Palladino is, to put it in the strangely crass vernacular of jazz musicians, a motherfucker. That is, he is a really, really good player. If you listened to this track and you were not particularly drawn to or knowledgeable about the role of the electric bass in music, you may not even particularly notice what the man is doing. Indeed, most people, when they listen to modern rock or pop, are only really aware of a bass line as a low frequency rumble in the pit of their stomachs and only become consciously aware of it if it is promoted to being a hook at the fore of the mix (I'm thinking of Bonkers by Dizzee Rascal as an example of this, or The Chain by Fleetwood Mac: a tune has been immortalised by Formula 1 over the years). Bass players actually like this phenomenon; we like the fact that there is an arcane and secretive side to what we do. You can only truly understand the dark art of bass playing if you have spent your life listening to only bass lines; if you don't know the words to even the most famous of pop songs but can beat every syncopation and hum every fill of the bass line.

And so, from a technical playing perspective, here are the highlights of Palladino's playing on this track.
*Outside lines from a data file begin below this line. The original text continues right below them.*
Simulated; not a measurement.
{"formula": "ZnGaAlS4", "space_group": "I-4", "property": "lattice thermal conductivity", "of": {"temperature_K": 600}, "method": {"name": "the phonons' Boltzmann equation with three-phonon, four-phonon and isotope scattering, and wave-like tunnelling between branches, on forces from r²SCAN", "program": "The DFT code, phono3py 4.13 and FourPhonon 1.3, with our own scripts for the force constants", "known_error": "In our test of r²SCAN near 300 K on 44 crystals that are bonded in three dimensions, it lay typically 13% above single crystals' measured values and 50% above polycrystals', and one in ten was off by a factor of 2."}, "notes": ["Ga and Al are ordered here on sites with like surroundings, over which a real sample may mix them at random. The conductivity is the ordered model's. Scattering by disorder is left out, so the disordered alloy's may be several times lower, above all where it mixes unlike masses.", "The conductivity is a mean over directions, for the perfect lattice as it is at 0 K, whether or not that survives to this temperature.", "The force constants were fitted to the forces in 206 randomly displaced supercells, with Born charges found by perturbation theory with r²SCAN.", "The strongest bonds set the cubic forces' share, which says little of a loosely held atom.", "The carriers' medians are weighted by the heat that each mode carries, and that of the free path needn't be the product of the other two. These medians follow whichever modes still carry the heat, so more scattering can raise them.", "Branches are counted from the lowest at each wavevector.", "The phonons' mesh has 1,694 wavevectors, and a listed mode's share of the heat is that of all its equivalent wavevectors together. The modes nearest Γ also stand for the longer waves that the mesh misses, so their shares, and those of the lowest frequencies, depend on the mesh.", "Tunnelling between branches is in the conductivity, and is left out of the shares of the heat and of the medians.", "Wavevectors q are in the reciprocal axes of the conventional cell.", "The remaining notes are on the crystal's structure and ground state.", "The gap in r²SCAN is typically 20 to 30% too narrow, by our tests."], "structure": {"cell": {"a": 5.311, "c": 10.383}, "sites": [["Zn", "2a", 0, 0, 0], ["Ga", "2c", 0, 0.5, 0.25], ["Al", "2b", 0, 0, 0.5], ["S", "8g", 0.2406, 0.2466, 0.6284]], "relaxed_in": "r²SCAN", "starting_structure": "a calculated one from the Materials Project"}, "values": {"conductivity_W_per_m_K": 6.0, "conductivity_by_axis_W_per_m_K": {"a": 5.5, "b": 5.5, "c": 7.0}, "isotopically_pure_conductivity_W_per_m_K": 6.1, "conductivity_in_100_nm_grains_W_per_m_K": 3.3, "conductivity_by_axis_within_one_100_nm_grain_W_per_m_K": {"a": 3.0, "b": 3.0, "c": 3.9}, "frequency_below_which_heat_is_carried_in_100_nm_grains_cm-1": {"50%": 60, "90%": 101}, "percent_of_heat_by_the_lowest_three_branches_in_100_nm_grains": 89, "lattice_thermal_diffusivity_mm2_per_s": 3.1, "isochoric_heat_capacity_MJ_per_m3_K": 1.91, "heat_carriers": {"median_free_path_nm": 89, "median_speed_km_per_s": 3.0, "median_lifetime_ps": 26, "percent_of_heat_capacity_that_carries_half_the_heat": 0.69}, "frequency_below_which_heat_is_carried_cm-1": {"50%": 47, "90%": 83}, "percent_of_heat_by_frequency_cm-1": {"0 to 20": 9, "20 to 40": 30, "40 to 60": 28, "60 to 80": 20, "80 to 100": 7, "100 to 120": 2, "over 120": 4}, "percent_of_heat_by_branch": {"1": 38, "2": 29, "3": 27, "4": 1, "5": 1, "6": 1, "7 to 21": 2}, "modes_that_carry_the_most_heat": [{"branch": 3, "at": "q = (1/11, 0, 1/7)", "equivalent_wavevectors": 8, "frequency_cm-1": 40, "speed_km_per_s": 5.2, "lifetime_ps": 44, "percent_of_heat": 4.4}, {"branch": 3, "at": "q = (1/11, 0, 0)", "equivalent_wavevectors": 4, "frequency_cm-1": 26, "speed_km_per_s": 4.5, "lifetime_ps": 91, "percent_of_heat": 4.3}, {"branch": 1, "at": "q = (1/11, 0, 1/7)", "equivalent_wavevectors": 8, "frequency_cm-1": 18, "speed_km_per_s": 2.5, "lifetime_ps": 140, "percent_of_heat": 3.1}, {"branch": 2, "at": "q = (1/11, 0, 0)", "equivalent_wavevectors": 4, "frequency_cm-1": 20, "speed_km_per_s": 3.5, "lifetime_ps": 84, "percent_of_heat": 2.4}, {"branch": 1, "at": "q = (1/11, 0, 0)", "equivalent_wavevectors": 4, "frequency_cm-1": 19, "speed_km_per_s": 3.3, "lifetime_ps": 90, "percent_of_heat": 2.3}, {"branch": 3, "at": "q = (0, 0, 1/7)", "equivalent_wavevectors": 2, "frequency_cm-1": 23, "speed_km_per_s": 4.9, "lifetime_ps": 110, "percent_of_heat": 2.1}, {"branch": 3, "at": "q = (1/11, 1/11, 0)", "equivalent_wavevectors": 4, "frequency_cm-1": 41, "speed_km_per_s": 4.8, "lifetime_ps": 40, "percent_of_heat": 1.7}, {"branch": 3, "at": "q = (1/11, 1/11, 1/7)", "equivalent_wavevectors": 8, "frequency_cm-1": 53, "speed_km_per_s": 5.2, "lifetime_ps": 20, "percent_of_heat": 1.7}], "heat_capacity_weighted_anharmonic_linewidth_percent_of_frequency": 2.0, "cubic_forces_at_classical_thermal_displacements_percent_of_harmonic": 25, "four_phonon_percent_of_heat_carrying_phonons_scattering": 13, "tunnelling_percent_of_conductivity": 2}, "ground_state": {"method": "r²SCAN", "program": "dft", "energy_above_hull_meV_per_atom": 3, "magnetic_order": "none"}, "notes_on_the_results": {"notes": ["The conductivity would be 15% higher without four-phonon scattering, and unchanged in the relaxation-time approximation.", "Our own correction for the longest sound waves, which phono3py's mesh samples poorly, gives 12% of the conductivity.", "The grains' walls are taken to scatter every phonon. The conductivity in grains includes 0.12 W/(m K) of tunnelling, which was calculated again with the walls' scattering added to the modes' widths. The values by axis within one grain include tunnelling.", "By the fitted force constants, the lowest optical mode at Γ is 111 cm⁻¹, moving the atoms mostly perpendicular to c, with 46% of its kinetic energy on Zn, 30% on S and 23% on Ga; and the lowest mode of the waves that double the cell, at q = (1/2, 0, 1/2), is 66 cm⁻¹, with 34% of its kinetic energy on S, 31% on Ga and 29% on Zn. A mode can be low because its atoms are heavy, so these shares needn't show which atom is held most loosely.", "A separate calculation of its harmonic spectrum, by frozen waves, found no imaginary mode at its own wavevectors."]}, "run_times": {"this_property": ["Drawing of randomly displaced supercells: 1 s on 4 vCPUs (Intel Xeon).", "r²SCAN single point, 52 runs: from 5 s (35 atoms, 12 k-points) to 15 s (35 atoms, 24 k-points) on 16 vCPUs, summing to 6.8 min.", "r²SCAN single point, 158 runs: from 8 s (21 atoms, 12 k-points) to 24 s (35 atoms, 2×2×2 k-mesh) on 4 vCPUs (AMD EPYC), summing to 39 min.", "r²SCAN DFPT permittivity and Born charges with their ground state (7 atoms, 75 k-points, further k-points of its own for the field's response): 26 s on 4 vCPUs (AMD EPYC).", "phono3py and FourPhonon, phonon Boltzmann transport with three-phonon scattering and randomly sampled four-phonon processes, after a fit of force constants to given forces (7 atoms, 1,694 three-phonon q-points): 4.6 min on 16 vCPUs (AMD EPYC).", "Together these used 5.6 vCPU-hours."]}}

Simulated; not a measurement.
{"formula": "Nb6Mo5Rh", "space_group": "Immm", "property": "optical response and colour of a metal", "method": {"name": "r²SCAN", "program": "dft", "known_error": "In our tests on 21 metals, its reflectance near 633 nm missed the measured one by 4 percentage points in the median, but by 19 to 28 in copper, TiN and AuAl₂, and in an earlier test by 38 in VN."}, "notes": ["The spectrum is that of independent particles, without local fields or spin–orbit coupling. The free electrons' damping isn't calculated, but taken as 0.1 eV. The transitions between bands are smeared by 0.1 eV, and their lifetimes, which would smooth peaks and dips, are left out.", "A reflectance is a flat surface's at normal incidence, and the colour is that of its mirror reflection in daylight. They and ε are means over polarisations. The film is free-standing and has that mean ε, and the sunlight is AM1.5G. The sphere is far smaller than the wavelength, and a value for a range is a mean over photon energy.", "The lowest plasmon is taken as the first energy at which ε₁ rises through zero with an ε₂ under 2, or under 5 if that zero is sharp. The strongest peak of energy loss can lie far higher. Over 8 eV ε₁ often grazes zero, so the plasmon can be many eV wide, and another zero could have counted. Its energy hasn't been tested against measurement."], "values": {"unscreened_plasma_energy_of_free_electrons_eV": 5.45, "least_unscreened_plasma_energy_over_polarisations_eV": 5.15, "polarisation_of_plasmon_and_onset": "along b", "lowest_plasmon_eV": 10.81, "interband_onset_eV": null, "reflectance_percent": {"450 nm": 56, "550 nm": 62, "633 nm": 67, "650 nm": 68}, "permittivity_at_633_nm": {"ε1": -11, "ε2": 32}, "interband_ε2": {"0.5 eV": 123, "0.75 eV": 70, "1 eV": 48, "1.25 eV": 43, "1.5 eV": 43, "2 eV": 30, "3 eV": 22, "5 eV": 19}, "plasmonic_quality_−ε1/ε2_at_633_nm": 0.34, "colour_CIELAB": {"L*": 83, "a*": 3, "b*": 5, "C*": 6}, "sunlight_absorbed_by_an_opaque_piece_percent": 33, "daylight_through_a_10_nm_film_percent": 16, "width_of_hyperbolic_range_eV": 0.0, "absorption_of_a_small_sphere_in_water_um2_per_um3": {"400 to 700 nm": 11, "700 to 1350 nm": 3.2}, "mean_interband_ε2_from_800_to_2500_nm": 59}, "structure": {"cell": {"a": 4.539, "b": 6.414, "c": 13.634}, "sites": [["Nb", "4g", 0, 0.2464, 0], ["Nb", "8l", 0, 0.2517, 0.3324], ["Mo", "2b", 0, 0.5, 0.5], ["Mo", "4i", 0, 0, 0.1668], ["Mo", "4j", 0.5, 0, 0.3359], ["Rh", "2c", 0.5, 0.5, 0]], "relaxed_in": "r²SCAN", "starting_structure": "a calculated one from the Alexandria database"}, "ground_state": {"method": "r²SCAN", "program": "dft", "energy_above_hull_meV_per_atom": 0, "magnetic_order": "none"}, "notes_on_the_results": {"notes": ["The free electrons' plasma energy is 5.45 eV (5.1 along a, 5.8 along b and 5.4 along c). The plasmon is given for light polarised along b, where the crystal conducts best. That polarisation's ε₁ first rises through zero at 3.26 eV, but with an ε₂ of 20 that is too damped to count as a plasmon. The lowest zero that is sharp, or has little loss, is the plasmon at 10.81 eV.", "For light polarised along b, the ε₂ of the transitions between bands is already over 1 at 0.3 eV, the lowest energy that is looked at, so no onset is given. A clear window, in which it stays under 1 just above the plasmon, is looked for only where the plasmon lies under 5 eV.", "The absorption of a small sphere of it in water has no strong, clear peak between 0.5 and 5 eV, but rises to 27 μm² per μm³ by 5 eV. The sphere's plasmon needs ε₁ near −3.5 and a small ε₂.", "From 2.62 eV to 3.25 eV, ε₁ is negative for one polarisation and positive for another, and that is the widest of several such stretches. But to count as hyperbolic it has to be larger in size than ε₂ in both, and no such range is 0.05 eV wide. Within that stretch it comes nearest at 2.92 eV, where ε is 0.72 + 22i along a, −0.97 + 21i along b and −0.77 + 22i along c."]}, "run_times": {"this_property": ["r²SCAN single point with independent-particle optics (12 atoms, 320 k-points, 160-point k-mesh for the optics, 204 bands, k·p interpolation between the k-points): 4.1 min on 4 vCPUs (AMD EPYC)."]}}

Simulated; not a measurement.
{"property": "adsorption energy", "adsorbate": "CF3COOH", "adsorbate_name": "trifluoroacetic acid", "adsorbate_formula": "C2HF3O2", "surface": "a free monolayer of MoS₂", "series": ["Adsorption of the carboxylic acids, RCOOH, on a free monolayer of MoS₂, changing the group R"], "definition": "The energy of the slab with one adsorbate, less those of the relaxed clean slab and the free adsorbate, so that a negative one means binding. It has no zero-point, thermal or spin–orbit term.", "method": "Plane-wave PAW DFT, with a dipole correction and Gaussian smearing of 0.01 eV, extrapolated to none. r²SCAN+rVV10 relaxed the slabs at a cutoff of 570 eV with a shifted 2×2 mesh. rev-vdW-DF2, RPBE-D3, HSE06-D3 and ωB97M-V are self-consistent single points on those structures, at 510 eV (570 for ωB97M-V). D3 is the dftd3 library's, with zero damping for RPBE and Becke–Johnson damping for HSE06. The free adsorbate is in a box, at Γ. The DFT code's cutoffs are the middle of a smooth edge, and its single points have its search for lower electronic states. The slab's runs have no spin, and that with the adsorbate was tested for a magnetic state.", "slab": "The sheet has the bulk crystal's lattice, and one atom is held so that it can't drift. Its cell has 32 S and 16 Mo, and one adsorbate on one side, which is 0.72 per nm².", "search": "The learned potential PET-MAD with D3 and another learned potential proposed poses from 240 starts and 48 further moves. DFT took a few steps in 10 trials, and went on to relax 4. The search was for the whole molecule, and didn't look for its reactions, whose products may lie much lower. Starts were put in contact, so a barrier may lie between the gas and a structure here.", "known_errors": "Against 9 measured energies of hydrocarbons, N₂ and CO on graphite or graphene, r²SCAN+rVV10 passed our check. It missed them by 0.01 eV on average (3% of their mean), and changes between like cases by 0.02 eV (7%). The other methods' errors in the energies were 6% in rev-vdW-DF2 and 6% in RPBE-D3. None of those adsorbates had F, so this case counts as unchecked. In 76 adsorptions of molecules on silicon and, less often, its oxide and nitride, mostly weak ones, the mean differences from our values corrected to CCSD(T) were 8% (0.05 eV) for r²SCAN+rVV10, 10% for rev-vdW-DF2, 12% for ωB97M-V, 15% for RPBE-D3 and 17% for HSE06-D3. In 70 random cases, two searches that were at least as thorough as this one differed by over 0.05 eV in five (by up to 1.2 eV, or about 50%), and in a sixth only one of them found a minimum with the molecule whole. So a lower structure is missed in a few per cent or more. In 25 cases, 1.3 to 2 times the area moved the energy by 0.02 eV on average (1%), and 0.19 at most. In 27 cases on nine crystalline faces, a slab half as thick again moved it by 0.01 eV on average (1%) and 0.08 at most, but on rutile TiO₂(110) the thickness moved it by up to 0.3 eV (12%).", "adsorption_energy_eV": {"r²SCAN+rVV10": -0.36, "rev-vdW-DF2": -0.31, "RPBE-D3": -0.29, "HSE06-D3": -0.39, "ωB97M-V": -0.4}, "agreement": "The 5 functionals agree on the sign. They span 0.11 eV, or 31% of r²SCAN+rVV10's value.", "in_r²SCAN+rVV10": {"geometry": {"about": "A bond here is a distance within 0.4 Å of the sum of two covalent radii, or 0.3 Å with H.", "binding": "No atom of it is within bonding distance of the surface, and it has no ordinary hydrogen bond.", "pair_that_comes_nearest_to_a_bond_ang": {"adsorbate C to surface S": 3.22}, "height_of_its_lowest_O_over_the_outermost_S_ang": 2.94, "its_most_changed_bonds_free_and_adsorbed_ang": {"C–F": [[1.326, 1.331], [1.34, 1.337], [1.34, 1.342]], "O–H": [[0.969, 0.972]], "C–O": [[1.335, 1.332], [1.194, 1.196]]}, "largest_move_in_the_slab_but_for_H_ang": {"S": 0.02}, "shortest_distance_to_its_periodic_images_ang": 8.97}, "parts_of_the_energy_eV": {"straining_the_slab": 0.0, "straining_the_adsorbate": 0.01, "joining_the_two_in_those_shapes": -0.37}, "rVV10's_term_within_the_whole_eV": -0.25, "bader_charges_e": {"net_on_the_adsorbate's_atoms": -0.03}, "dipole_of_the_free_adsorbate_debye": 2.21, "shift_of_the_vacuum_level_on_adsorption_eV": 0.12, "structure": {"about": "In Å, from the slab's nearest atom, with z along the outward normal.", "cell_ang": [[12.693, 0.0, 0.0], [-6.346, 10.992, 0.0], [0.0, 0.0, 24.0]], "adsorbate": ["O -1.61 0.87 2.98", "C -2.31 -0.26 3.08", "O -1.91 -1.37 2.94", "C -3.78 0.05 3.48", "F -3.85 0.17 4.81", "F -4.22 1.19 2.94", "F -4.58 -0.94 3.09", "H -0.71 0.63 2.73"], "nearest_atoms_of_the_slab": ["S 0.00 0.00 0.00", "S -3.18 0.00 -0.01", "S -1.59 -2.75 0.00", "S -4.76 2.75 0.00", "S -1.59 2.75 0.00", "S -4.76 -2.75 0.00", "S -6.35 0.00 0.00", "S 1.59 2.75 0.00", "Mo -1.59 0.92 -1.56", "Mo -4.76 0.92 -1.56"]}}, "orbital_levels_from_the_vacuum_eV": {"about": "A thin slab's edges differ from a thick crystal's, and may be those of either face. An empty level within 1.2 eV of the vacuum is left out.", "r²SCAN+rVV10": {"clean_slab_over_the_whole_zone": {"highest_filled": -6.16, "lowest_empty": -4.4}, "free_adsorbate": {"highest_filled": -7.88, "lowest_empty": -2.14}, "clean_slab_on_the_mesh": {"highest_filled": -6.19, "lowest_empty": -4.34}, "with_the_adsorbate_on_the_mesh": {"highest_filled": -6.31, "lowest_empty": -4.46, "shares_of_those_on_the_adsorbate": [0.01, 0.0]}}, "HSE06": {"clean_slab_over_the_whole_zone": {"highest_filled": -6.38, "lowest_empty": -4.23}, "free_adsorbate": {"highest_filled": -8.9, "lowest_empty": -1.68}, "clean_slab_on_the_mesh": {"highest_filled": -6.44, "lowest_empty": -4.16}, "with_the_adsorbate_on_the_mesh": {"highest_filled": -6.57, "lowest_empty": -4.29, "shares_of_those_on_the_adsorbate": [0.0, 0.0]}}}, "runs_below": "They are those on the slab with its adsorbate, and any that ran out of memory. The references' had like inputs, and are left out with their warnings. The first steps were stopped after six on purpose, which the DFT code can call a failure.", "run_times": ["relaxations with a learned potential, and not DFT (56 atoms): 15 s on one shared H100.", "search for poses with the learned potential PET-MAD-S 1.6.0 and D3 (56 atoms): 704 s on 16 vCPUs (AMD EPYC).", "r²SCAN+rVV10 first steps from several poses in the DFT code, 3 runs (56 atoms): 356 to 616 s each on 8 vCPUs (AMD EPYC, Intel Xeon).", "r²SCAN+rVV10 relaxation, 4 runs (56 atoms): 267 to 1,021 s each on 8 vCPUs (AMD EPYC, Intel Xeon).", "r²SCAN+rVV10 single point, 2 runs (56 atoms): 533 to 1,254 s each on 8 vCPUs (AMD EPYC, Intel Xeon).", "rev-vdW-DF2 and RPBE single points (56 atoms): 57 s on 8 vCPUs (AMD EPYC).", "HSE06 single point (56 atoms): 666 s on 8 vCPUs (AMD EPYC).", "run in the DFT code that needed more memory: 1,220 s on 8 vCPUs (AMD EPYC).", "ωB97M-V single point (56 atoms): 4,870 s on 16 vCPUs (Intel Xeon)."]}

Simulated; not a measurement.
{"material": "PtCd", "structure_type": "space group P4/mmm", "space_group": "P4/mmm (123)", "method": "Plane-wave PAW DFT, on a perfect, fully ordered crystal. r²SCAN, PBEsol and RPBE each relaxed it at 0 K within its space group, and searched its primitive cell for a lower electronic or magnetic state. Each keeps its own lattice. The main method is r²SCAN, whose lattice and moments any further method takes, with no such search. Spin–orbit coupling is left out unless it's named. Each film or square line is a flawless single crystal at 295 K, with the bulk's bands, and with walls that are assumed to scatter every electron diffusely. Grain boundaries, liners, surface states and confinement are left out, so the narrowest widths only show that model's limit. It's solved in the relaxation-time approximation, in which each state takes the transport time of the nearest patch of the Fermi surface in the bulk's full Boltzmann solution for scattering by phonons. A mean is over 192 evenly spread orientations, as for long grains in series.", "lab_check": "This model passed its lab check on elemental metals' films. With diffuse faces the main method differed from 16 measured rises in resistivity of thin single-crystal films, of 6 elemental metals and nearly all from one laboratory, by 39% on average (12 too low), where our limit for passing is 50%, and gave about half of the one magnet's. It differed from 12 less certain values by a factor of 1.5 on average. An earlier study of this model missed a stricter limit on more films. Lines are unchecked. No compound has a firm check.", "conventional_cell_by_method": {"r²SCAN": {"a_A": 2.9768, "c_A": 3.8414}, "PBEsol": {"a_A": 2.9443, "c_A": 3.8372}, "RPBE": {"a_A": 3.0312, "c_A": 3.9171}}, "primitive_cell_in_r²SCAN": {"vectors_A": [[2.9768, 0.0, 0.0], [0.0, 2.9768, 0.0], [0.0, 0.0, 3.8414]], "fractional_sites": [["Pt", 0.0, 0.0, 0.0], ["Cd", 0.5, 0.5, 0.5]]}, "largest_difference_from_a_fuller_solution_on_the_Cartesian_axes_at_5_to_20_nm_percent": {"r²SCAN": 0.8, "PBEsol": 1.0, "RPBE": 1.0, "r²SCAN with spin–orbit coupling": 0.7}, "widths_nm": [2, 3, 4, 5, 7, 10, 15, 20, 30, 50], "mean_resistivity_uohm_cm": {"r²SCAN": {"bulk": 3.84, "film": [25.0, 18.9, 15.6, 13.6, 11.1, 9.17, 7.52, 6.65, 5.73, 4.96], "line": [57.7, 40.1, 31.3, 25.9, 19.8, 15.1, 11.4, 9.49, 7.58, 6.04]}, "PBEsol": {"bulk": 3.67, "film": [23.9, 18.1, 15.0, 13.0, 10.7, 8.78, 7.2, 6.36, 5.48, 4.74], "line": [55.6, 38.7, 30.1, 25.0, 19.0, 14.5, 10.9, 9.1, 7.26, 5.77]}, "RPBE": {"bulk": 4.73, "film": [27.6, 21.0, 17.5, 15.2, 12.6, 10.4, 8.65, 7.7, 6.71, 5.89], "line": [61.6, 43.1, 33.7, 28.1, 21.5, 16.6, 12.7, 10.7, 8.64, 7.02]}, "r²SCAN with spin–orbit coupling": {"bulk": 4.42, "film": [26.6, 20.2, 16.8, 14.7, 12.1, 9.98, 8.25, 7.33, 6.36, 5.56], "line": [60.3, 42.1, 32.9, 27.4, 20.9, 16.1, 12.2, 10.2, 8.26, 6.66]}}, "least_and_most_of_the_orientations_tried_in_r²SCAN_uohm_cm": {"film": {"5 nm": [8.42, 21.8], "10 nm": [6.03, 13.4], "20 nm": [4.55, 9.01]}, "line": {"5 nm": [16.3, 36.6], "10 nm": [10.4, 20.9], "20 nm": [6.98, 12.7]}}, "by_top_face_in_r²SCAN_uohm_cm": {"(001), with the current along [100]": {"film": {"5 nm": 21.0, "10 nm": 13.4, "20 nm": 9.01}, "line": {"5 nm": 36.6, "10 nm": 20.9, "20 nm": 12.7}}, "(001), with the current at right angles to [100]": {"film": {"5 nm": 21.0, "10 nm": 13.4, "20 nm": 9.01}, "line": {"5 nm": 36.6, "10 nm": 20.8, "20 nm": 12.7}}, "(100), with the current along [010]": {"film": {"5 nm": 21.8, "10 nm": 13.3, "20 nm": 8.79}, "line": {"5 nm": 36.6, "10 nm": 20.8, "20 nm": 12.6}}, "(100), with the current at right angles to [010]": {"film": {"5 nm": 12.5, "10 nm": 7.84, "20 nm": 5.28}, "line": {"5 nm": 21.9, "10 nm": 12.3, "20 nm": 7.44}}, "(110), with the current along [001]": {"film": {"5 nm": 8.42, "10 nm": 6.03, "20 nm": 4.55}, "line": {"5 nm": 21.7, "10 nm": 12.1, "20 nm": 7.31}}, "(110), with the current at right angles to [001]": {"film": {"5 nm": 11.5, "10 nm": 8.27, "20 nm": 6.39}, "line": {"5 nm": 30.6, "10 nm": 17.6, "20 nm": 11.0}}, "(101), with the current along [010]": {"film": {"5 nm": 15.6, "10 nm": 10.8, "20 nm": 7.9}, "line": {"5 nm": 36.2, "10 nm": 20.6, "20 nm": 12.4}}, "(101), with the current at right angles to [010]": {"film": {"5 nm": 11.8, "10 nm": 7.78, "20 nm": 5.58}, "line": {"5 nm": 25.3, "10 nm": 14.2, "20 nm": 8.65}}, "(111), with the current along [1-10]": {"film": {"5 nm": 13.6, "10 nm": 9.49, "20 nm": 7.12}, "line": {"5 nm": 30.6, "10 nm": 17.6, "20 nm": 11.0}}, "(111), with the current at right angles to [1-10]": {"film": {"5 nm": 10.5, "10 nm": 7.15, "20 nm": 5.25}, "line": {"5 nm": 17.6, "10 nm": 10.6, "20 nm": 6.98}}}, "mean_resistivity_of_a_10_nm_line": {"range_across_methods_as_percent_of_their_mean": 13.0, "over_copper's_in_the_same_functional": {"r²SCAN": 1.86, "PBEsol": 1.81, "RPBE": 1.91, "r²SCAN with spin–orbit coupling": 1.98}}, "mean_resistivity_of_a_5_nm_line": {"range_across_methods_as_percent_of_their_mean": 12.0, "over_copper's_in_the_same_functional": {"r²SCAN": 1.79, "PBEsol": 1.74, "RPBE": 1.82, "r²SCAN with spin–orbit coupling": 1.89}}, "run_times": ["r²SCAN relaxation of the crystal, with a search for lower electronic states, in the DFT code (2 atoms): 31 s on 32 vCPUs (AMD EPYC).", "PBEsol relaxation of the crystal, with a search for lower electronic states, in the DFT code (2 atoms): 51 s on 32 vCPUs (AMD EPYC 9755).", "RPBE relaxation of the crystal, with a search for lower electronic states, in the DFT code (2 atoms): 26 s on 32 vCPUs (Intel Xeon).", "r²SCAN phonons and phonon-limited resistivity, in the DFT code (2 atoms): 66 s on one H100.", "PBEsol phonons and phonon-limited resistivity, in the DFT code (2 atoms): 37 s on one H100.", "RPBE phonons and phonon-limited resistivity, in the DFT code (2 atoms): 39 s on one H100.", "r²SCAN with spin–orbit coupling phonons and phonon-limited resistivity, in the DFT code (2 atoms): 865 s on 32 vCPUs (AMD EPYC)."]}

May I suggest that, after you have listened to the track as a whole, you have a closer look at these highlights.

0:26 - notice the clarity he gets in this bluesy run. Most players, even good ones, would slur this because it is a moderately quick run of notes, but Palladino gets every note in with a punch and lets it exist in its entirety before he moves to the next one.

0:33 - the first 'fill'. A 'fill' is a freestyling piece of improvisation that players insert within a predefined and written line, usually at the end of a section of a song. This is a fairly straightforward and typical example of a blues rock bass fill, but it is merely laying a good, sensible foundation for what is to come.

0:41 - now Palladino is firmly in 'the groove' and is beginning to push the boundaries of convention. There are very few players that would attempt this kind of phrase at this point in the music. It's a kind of Motown bluesy chromatic run from one chord to another that leads into a more avant guard fill back to the safe ground of the run that we've seen at 0:26.

0:55 - another sign of a highly individual approach to the instrument here as Palladino plays a nice, tight little fill and then hits two harmonic notes simultaneously. Harmonics are notes that are achieved when you play a string or strings and do not fret a note but merely hold your fretting hand on the string and release immediately after the string is struck. The physics of harmonics is quite interesting, if you like that kind of thing, and you can explore them here.

1:02 - another piece of left-field playing here. It's actually quite typical for Palladino to play this kind of higher register, melodic fill. But, trust me, you won't hear many other examples of it in popular music generally.

1:06 - this the one that makes me weak at the knees. It's a really simple phrase, but quite, quite brilliant. A bass player shouldn't really be doing anything here other than sticking to the bass line and holding things together, but Palladino slings in a nonchalant ad lib that is unexpected, melodic and devastatingly brief.

, ok. I'm starting to bore myself now and I'm sure you've got the point: Pino Palladino is a brilliant player. We've only got a minute into the track and I could yet probably write a PhD on his playing underneath the guitar solo that follows shortly after.

What I'm really hoping, though, is that you might realise that - if the director hadn't decided to fix the bass player in our sights for a uniquely long section of the film and if I hadn't decided to point all of it out - you'd probably never have noticed any of this. It would have merely been a pleasant rumble behind the guitar and voice that fits in with the drums and makes you nod your head rhythmically without you really realising that you're doing it. A closer look, however, reveals a beautiful web of subtle detail and nuance that normally goes unnoticed.

So, try exploring the dark, subtle shades of the musical world that holds up what you normally listen to. If you understand what's going on down there, you'll understand more about music. If you understand more of music, you'll understand more of what makes life so worth living.